# [TASK DESCRIPTION]
Give back exactly the lines from the start of the listing to the line containing "TiTa3Al2C2 (P3m1), relaxed", inclusive, and nothing beyond them.

==== DATA SHOWN

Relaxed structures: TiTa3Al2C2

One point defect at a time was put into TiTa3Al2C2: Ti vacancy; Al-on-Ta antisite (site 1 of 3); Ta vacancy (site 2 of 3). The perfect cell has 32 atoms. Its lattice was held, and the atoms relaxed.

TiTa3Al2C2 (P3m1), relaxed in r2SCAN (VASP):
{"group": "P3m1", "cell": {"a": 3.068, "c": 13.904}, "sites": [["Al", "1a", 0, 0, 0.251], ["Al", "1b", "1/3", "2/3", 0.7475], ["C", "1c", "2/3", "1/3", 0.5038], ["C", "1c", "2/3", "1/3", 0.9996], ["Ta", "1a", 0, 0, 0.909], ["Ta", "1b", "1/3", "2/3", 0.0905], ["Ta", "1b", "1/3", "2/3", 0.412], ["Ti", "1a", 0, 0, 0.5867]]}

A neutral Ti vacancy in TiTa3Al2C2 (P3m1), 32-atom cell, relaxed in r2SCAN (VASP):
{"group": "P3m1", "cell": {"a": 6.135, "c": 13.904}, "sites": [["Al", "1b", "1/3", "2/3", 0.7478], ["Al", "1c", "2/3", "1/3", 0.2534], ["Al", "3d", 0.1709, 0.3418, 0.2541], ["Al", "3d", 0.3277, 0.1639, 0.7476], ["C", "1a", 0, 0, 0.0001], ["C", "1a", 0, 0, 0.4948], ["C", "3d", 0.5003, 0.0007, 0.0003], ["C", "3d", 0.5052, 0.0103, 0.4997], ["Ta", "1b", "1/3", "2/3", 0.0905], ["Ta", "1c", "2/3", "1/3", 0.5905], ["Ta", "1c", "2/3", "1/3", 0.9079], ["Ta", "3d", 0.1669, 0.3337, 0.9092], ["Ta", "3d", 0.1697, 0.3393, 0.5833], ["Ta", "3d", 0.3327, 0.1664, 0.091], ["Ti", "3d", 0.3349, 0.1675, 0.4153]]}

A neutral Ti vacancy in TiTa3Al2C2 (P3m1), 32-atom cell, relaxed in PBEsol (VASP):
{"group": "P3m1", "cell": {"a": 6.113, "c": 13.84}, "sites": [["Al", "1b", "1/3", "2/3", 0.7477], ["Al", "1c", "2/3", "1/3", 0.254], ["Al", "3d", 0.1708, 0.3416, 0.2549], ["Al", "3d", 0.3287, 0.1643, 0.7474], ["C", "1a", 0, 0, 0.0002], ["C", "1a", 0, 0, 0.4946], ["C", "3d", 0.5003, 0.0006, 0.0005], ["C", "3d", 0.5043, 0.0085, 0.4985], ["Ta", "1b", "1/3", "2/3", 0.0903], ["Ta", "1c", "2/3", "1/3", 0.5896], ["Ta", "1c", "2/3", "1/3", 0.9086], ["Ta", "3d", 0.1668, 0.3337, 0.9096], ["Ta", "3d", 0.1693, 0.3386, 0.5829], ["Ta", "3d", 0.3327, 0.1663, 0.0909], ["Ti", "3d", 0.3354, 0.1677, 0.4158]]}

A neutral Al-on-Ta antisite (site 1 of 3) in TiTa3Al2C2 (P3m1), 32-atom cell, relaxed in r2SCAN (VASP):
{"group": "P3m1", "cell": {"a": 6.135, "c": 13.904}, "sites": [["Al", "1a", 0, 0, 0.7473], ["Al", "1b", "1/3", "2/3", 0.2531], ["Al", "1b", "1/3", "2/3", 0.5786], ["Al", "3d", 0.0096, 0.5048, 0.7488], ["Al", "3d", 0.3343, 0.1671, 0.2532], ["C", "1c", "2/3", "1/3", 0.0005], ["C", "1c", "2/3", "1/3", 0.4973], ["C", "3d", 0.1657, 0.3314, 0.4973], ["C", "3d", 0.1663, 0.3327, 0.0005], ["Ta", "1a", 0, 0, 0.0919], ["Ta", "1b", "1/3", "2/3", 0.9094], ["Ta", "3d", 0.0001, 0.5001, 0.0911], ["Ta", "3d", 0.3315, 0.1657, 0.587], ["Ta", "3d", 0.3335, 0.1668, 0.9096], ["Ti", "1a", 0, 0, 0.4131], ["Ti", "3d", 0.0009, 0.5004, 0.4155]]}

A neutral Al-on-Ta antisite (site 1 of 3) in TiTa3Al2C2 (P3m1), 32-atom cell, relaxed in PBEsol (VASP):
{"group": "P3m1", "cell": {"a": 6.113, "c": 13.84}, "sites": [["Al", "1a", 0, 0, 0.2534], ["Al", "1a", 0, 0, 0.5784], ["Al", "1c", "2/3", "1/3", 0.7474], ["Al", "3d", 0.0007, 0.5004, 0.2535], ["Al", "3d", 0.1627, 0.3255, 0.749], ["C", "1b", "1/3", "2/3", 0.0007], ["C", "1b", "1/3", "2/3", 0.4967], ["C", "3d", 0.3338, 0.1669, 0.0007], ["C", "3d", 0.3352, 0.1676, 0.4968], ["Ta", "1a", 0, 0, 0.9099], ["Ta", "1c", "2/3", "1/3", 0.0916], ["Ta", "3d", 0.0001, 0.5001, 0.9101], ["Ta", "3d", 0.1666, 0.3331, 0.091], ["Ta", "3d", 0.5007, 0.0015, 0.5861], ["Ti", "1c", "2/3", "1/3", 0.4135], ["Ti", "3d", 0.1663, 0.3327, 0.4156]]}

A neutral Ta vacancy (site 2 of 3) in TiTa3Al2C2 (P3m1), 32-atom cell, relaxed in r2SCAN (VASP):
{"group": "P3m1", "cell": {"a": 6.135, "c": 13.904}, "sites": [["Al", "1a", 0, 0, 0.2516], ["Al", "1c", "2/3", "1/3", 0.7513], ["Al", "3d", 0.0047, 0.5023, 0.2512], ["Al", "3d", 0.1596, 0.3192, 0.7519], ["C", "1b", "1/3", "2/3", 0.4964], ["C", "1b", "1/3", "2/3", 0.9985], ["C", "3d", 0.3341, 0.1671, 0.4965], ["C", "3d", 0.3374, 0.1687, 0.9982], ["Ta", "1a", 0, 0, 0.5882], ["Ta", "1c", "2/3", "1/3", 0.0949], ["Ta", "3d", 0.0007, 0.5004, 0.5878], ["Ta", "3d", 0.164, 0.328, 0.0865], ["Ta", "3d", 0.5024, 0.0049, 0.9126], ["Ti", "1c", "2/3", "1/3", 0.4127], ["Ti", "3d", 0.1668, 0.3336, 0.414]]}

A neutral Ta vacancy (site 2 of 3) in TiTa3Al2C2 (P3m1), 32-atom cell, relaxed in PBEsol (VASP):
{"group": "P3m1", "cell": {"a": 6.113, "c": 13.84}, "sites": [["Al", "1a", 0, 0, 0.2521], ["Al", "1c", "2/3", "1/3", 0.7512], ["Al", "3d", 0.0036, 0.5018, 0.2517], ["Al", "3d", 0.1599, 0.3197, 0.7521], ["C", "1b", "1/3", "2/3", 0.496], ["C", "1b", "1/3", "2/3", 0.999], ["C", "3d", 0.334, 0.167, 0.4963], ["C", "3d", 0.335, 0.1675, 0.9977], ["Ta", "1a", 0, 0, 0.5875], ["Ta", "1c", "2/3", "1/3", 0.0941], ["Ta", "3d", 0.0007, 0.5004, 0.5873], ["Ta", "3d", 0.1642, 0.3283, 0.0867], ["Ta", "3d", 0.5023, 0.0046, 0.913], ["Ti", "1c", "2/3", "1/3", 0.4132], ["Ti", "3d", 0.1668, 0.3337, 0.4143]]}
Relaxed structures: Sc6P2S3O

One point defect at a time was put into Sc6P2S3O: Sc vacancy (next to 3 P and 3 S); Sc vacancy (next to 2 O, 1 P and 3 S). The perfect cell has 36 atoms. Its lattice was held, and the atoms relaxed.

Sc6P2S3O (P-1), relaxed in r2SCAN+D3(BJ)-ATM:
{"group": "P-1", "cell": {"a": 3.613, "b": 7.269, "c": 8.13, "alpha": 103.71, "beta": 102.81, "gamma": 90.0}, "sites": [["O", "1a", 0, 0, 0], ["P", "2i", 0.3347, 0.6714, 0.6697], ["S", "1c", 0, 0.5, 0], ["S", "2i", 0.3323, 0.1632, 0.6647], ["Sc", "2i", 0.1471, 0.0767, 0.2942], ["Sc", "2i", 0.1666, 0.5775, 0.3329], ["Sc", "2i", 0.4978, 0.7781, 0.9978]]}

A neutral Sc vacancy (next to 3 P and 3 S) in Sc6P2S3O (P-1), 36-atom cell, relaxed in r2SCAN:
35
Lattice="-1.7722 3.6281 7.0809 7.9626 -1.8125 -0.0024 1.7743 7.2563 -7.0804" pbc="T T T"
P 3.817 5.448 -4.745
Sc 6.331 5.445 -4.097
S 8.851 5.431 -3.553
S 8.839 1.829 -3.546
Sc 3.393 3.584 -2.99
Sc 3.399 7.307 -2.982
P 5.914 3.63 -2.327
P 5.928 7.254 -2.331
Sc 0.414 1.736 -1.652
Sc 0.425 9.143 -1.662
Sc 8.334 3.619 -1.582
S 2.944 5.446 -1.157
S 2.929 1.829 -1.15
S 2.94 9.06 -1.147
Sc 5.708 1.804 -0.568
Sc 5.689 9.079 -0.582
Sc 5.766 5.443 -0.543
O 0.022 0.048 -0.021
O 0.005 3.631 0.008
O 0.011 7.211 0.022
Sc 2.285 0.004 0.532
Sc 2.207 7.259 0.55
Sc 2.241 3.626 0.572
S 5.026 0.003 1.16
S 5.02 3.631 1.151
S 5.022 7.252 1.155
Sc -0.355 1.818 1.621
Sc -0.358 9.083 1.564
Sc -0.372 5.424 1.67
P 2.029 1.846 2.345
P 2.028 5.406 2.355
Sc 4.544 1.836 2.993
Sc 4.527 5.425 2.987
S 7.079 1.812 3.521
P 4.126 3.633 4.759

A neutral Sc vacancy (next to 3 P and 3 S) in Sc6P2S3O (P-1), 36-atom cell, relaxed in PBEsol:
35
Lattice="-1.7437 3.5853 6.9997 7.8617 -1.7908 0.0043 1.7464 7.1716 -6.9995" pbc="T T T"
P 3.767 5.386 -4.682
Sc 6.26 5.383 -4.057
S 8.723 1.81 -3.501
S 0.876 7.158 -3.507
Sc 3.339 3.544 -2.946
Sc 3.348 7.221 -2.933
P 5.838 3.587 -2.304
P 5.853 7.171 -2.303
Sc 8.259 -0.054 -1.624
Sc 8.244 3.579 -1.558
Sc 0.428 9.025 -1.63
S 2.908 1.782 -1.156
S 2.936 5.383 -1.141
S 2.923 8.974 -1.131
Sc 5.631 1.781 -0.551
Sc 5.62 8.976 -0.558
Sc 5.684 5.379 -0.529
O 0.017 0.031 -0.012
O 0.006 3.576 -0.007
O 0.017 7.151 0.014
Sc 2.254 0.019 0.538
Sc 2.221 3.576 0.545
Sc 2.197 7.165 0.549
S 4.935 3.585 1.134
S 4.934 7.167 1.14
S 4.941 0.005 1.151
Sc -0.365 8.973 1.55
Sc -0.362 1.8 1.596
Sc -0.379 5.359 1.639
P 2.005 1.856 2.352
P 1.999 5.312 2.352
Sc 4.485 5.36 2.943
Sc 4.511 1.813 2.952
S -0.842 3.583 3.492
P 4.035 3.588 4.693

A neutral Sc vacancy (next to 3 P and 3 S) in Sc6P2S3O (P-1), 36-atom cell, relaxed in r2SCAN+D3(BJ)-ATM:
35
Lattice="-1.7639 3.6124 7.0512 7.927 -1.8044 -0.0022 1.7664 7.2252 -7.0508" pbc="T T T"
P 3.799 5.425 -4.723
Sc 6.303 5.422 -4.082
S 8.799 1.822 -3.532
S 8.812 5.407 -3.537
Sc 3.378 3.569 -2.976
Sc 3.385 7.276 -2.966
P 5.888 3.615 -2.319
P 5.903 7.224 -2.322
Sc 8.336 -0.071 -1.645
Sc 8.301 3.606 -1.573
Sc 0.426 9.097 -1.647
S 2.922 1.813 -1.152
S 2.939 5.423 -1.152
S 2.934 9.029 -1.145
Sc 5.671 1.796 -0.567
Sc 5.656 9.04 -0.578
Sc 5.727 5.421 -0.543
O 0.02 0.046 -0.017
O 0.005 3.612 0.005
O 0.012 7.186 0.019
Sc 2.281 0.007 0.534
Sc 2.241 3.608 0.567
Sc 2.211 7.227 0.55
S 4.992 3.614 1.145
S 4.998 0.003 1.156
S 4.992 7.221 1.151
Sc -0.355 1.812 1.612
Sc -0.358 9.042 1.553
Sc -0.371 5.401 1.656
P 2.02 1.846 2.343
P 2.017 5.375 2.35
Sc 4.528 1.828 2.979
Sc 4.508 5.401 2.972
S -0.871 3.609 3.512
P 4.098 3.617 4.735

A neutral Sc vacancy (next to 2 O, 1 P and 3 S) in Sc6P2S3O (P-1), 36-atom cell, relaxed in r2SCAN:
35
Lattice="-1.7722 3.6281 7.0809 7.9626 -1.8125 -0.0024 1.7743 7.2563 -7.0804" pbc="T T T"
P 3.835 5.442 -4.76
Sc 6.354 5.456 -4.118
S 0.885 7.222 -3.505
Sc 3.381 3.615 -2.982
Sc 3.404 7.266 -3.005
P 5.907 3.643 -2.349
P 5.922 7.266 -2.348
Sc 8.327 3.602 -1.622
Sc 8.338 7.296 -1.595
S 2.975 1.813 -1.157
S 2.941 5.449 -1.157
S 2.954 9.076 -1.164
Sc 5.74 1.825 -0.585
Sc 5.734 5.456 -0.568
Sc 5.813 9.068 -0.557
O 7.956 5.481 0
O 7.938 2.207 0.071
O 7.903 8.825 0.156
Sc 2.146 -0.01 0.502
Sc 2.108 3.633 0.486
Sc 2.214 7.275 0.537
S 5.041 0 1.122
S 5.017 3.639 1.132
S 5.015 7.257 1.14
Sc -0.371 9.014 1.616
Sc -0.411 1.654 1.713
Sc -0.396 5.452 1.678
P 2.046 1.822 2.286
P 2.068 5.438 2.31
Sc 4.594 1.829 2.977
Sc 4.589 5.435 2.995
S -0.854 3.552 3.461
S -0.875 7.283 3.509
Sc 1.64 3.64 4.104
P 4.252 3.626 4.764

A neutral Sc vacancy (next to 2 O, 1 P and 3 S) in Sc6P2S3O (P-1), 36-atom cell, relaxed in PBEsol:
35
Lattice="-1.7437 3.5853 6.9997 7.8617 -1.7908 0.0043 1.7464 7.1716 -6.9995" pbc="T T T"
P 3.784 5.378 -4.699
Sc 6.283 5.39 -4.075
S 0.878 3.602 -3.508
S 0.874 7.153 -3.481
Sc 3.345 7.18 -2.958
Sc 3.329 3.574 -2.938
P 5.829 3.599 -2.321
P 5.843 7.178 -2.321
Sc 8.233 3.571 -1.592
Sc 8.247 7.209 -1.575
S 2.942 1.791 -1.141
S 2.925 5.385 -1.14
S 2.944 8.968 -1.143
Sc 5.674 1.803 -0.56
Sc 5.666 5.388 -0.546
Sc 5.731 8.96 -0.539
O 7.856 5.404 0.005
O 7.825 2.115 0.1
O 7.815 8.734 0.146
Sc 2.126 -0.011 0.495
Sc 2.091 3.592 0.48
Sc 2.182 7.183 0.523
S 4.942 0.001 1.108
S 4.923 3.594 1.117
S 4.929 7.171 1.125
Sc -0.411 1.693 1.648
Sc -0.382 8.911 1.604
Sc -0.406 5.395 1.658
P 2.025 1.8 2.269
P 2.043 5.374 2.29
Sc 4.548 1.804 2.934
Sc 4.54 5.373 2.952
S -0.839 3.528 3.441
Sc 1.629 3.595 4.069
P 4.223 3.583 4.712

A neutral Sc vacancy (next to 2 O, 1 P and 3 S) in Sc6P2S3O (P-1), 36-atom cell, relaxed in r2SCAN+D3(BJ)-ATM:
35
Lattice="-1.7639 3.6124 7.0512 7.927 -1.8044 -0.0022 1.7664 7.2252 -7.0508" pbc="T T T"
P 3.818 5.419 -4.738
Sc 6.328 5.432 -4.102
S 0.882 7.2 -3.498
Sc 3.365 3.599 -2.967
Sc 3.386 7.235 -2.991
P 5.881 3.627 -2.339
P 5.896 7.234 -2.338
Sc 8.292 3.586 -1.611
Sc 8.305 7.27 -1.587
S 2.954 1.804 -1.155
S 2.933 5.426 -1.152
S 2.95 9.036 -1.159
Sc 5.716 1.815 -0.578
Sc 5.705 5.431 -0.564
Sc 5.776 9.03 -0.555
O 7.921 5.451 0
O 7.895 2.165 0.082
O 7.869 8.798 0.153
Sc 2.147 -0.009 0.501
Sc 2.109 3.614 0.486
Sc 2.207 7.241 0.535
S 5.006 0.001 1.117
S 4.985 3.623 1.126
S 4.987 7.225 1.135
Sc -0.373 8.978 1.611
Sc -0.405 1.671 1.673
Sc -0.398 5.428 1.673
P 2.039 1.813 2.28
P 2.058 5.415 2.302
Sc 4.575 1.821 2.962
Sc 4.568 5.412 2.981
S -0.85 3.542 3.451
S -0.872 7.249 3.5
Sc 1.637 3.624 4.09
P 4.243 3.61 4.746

========

# [SOLUTION]
Relaxed structures: TiTa3Al2C2

One point defect at a time was put into TiTa3Al2C2: Ti vacancy; Al-on-Ta antisite (site 1 of 3); Ta vacancy (site 2 of 3). The perfect cell has 32 atoms. Its lattice was held, and the atoms relaxed.

TiTa3Al2C2 (P3m1), relaxed in r2SCAN (VASP):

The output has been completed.